[Patentpractice] Paper files

Randall Svihla rsvihla at nsiplaw.com
Wed May 22 20:42:51 UTC 2024


Hi, Neil

The USPTO already limits you to downloading 100 MB of files from the image file wrapper at one time if you are logged in as a registered user, or 30 MB if you are not logged in.  So if you want to download a file history that is 750 MB, you have to do it in 8 pieces under the 100 MB limit.  Fun times.

Randall S. Svihla
NSIP Law
Washington, D.C.


-----Original Message-----
From: Patentpractice <patentpractice-bounces at oppedahl-lists.com> On Behalf Of Neil R. Ormos via Patentpractice
Sent: Wednesday, May 22, 2024 2:26 PM
To: Patent Practice Mailing List <patentpractice at oppedahl-lists.com>
Cc: Neil R. Ormos <ormos-lists at ormos.org>
Subject: Re: [Patentpractice] Paper files

David Boundy wrote:

> [...] If I have electronic (or the patent office
> has electronic file wrapper) is there any reason
> to keep paper?  Obviously if there's
> correspondence between me and the client that
> isn't in the file wrapper and it could
> conceivably be helpful to my client, that paper
> I have to keep.  But that leaves an awful lot of
> paper for which, it seems to me, I can rely on
> the PTO's electronic files, and throw it out.

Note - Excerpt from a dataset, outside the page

Relaxed structures: Cs2PbCl6

Films of Cs2PbCl6 with (111) faces were cut to different thicknesses. Each has the bulk's composition, and bare surfaces. The in-plane lattice was held at the bulk's, and all atoms relaxed.

The (111) surface of Cs2PbCl6 (Fm-3m), 6.3 Å film, relaxed in PBE (VASP):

I read this as presenting several questions.

============

1.  Can the PTO be relied on to maintain electronic file
    wrappers and make them available?

2.  Can one's own electronic file wrappers be relied on, and
    are they any worse than paper?

That question can be decomposed a bit:

  a.  How much do you trust your own (or your firm's)
      process of acquiring and organizing the content?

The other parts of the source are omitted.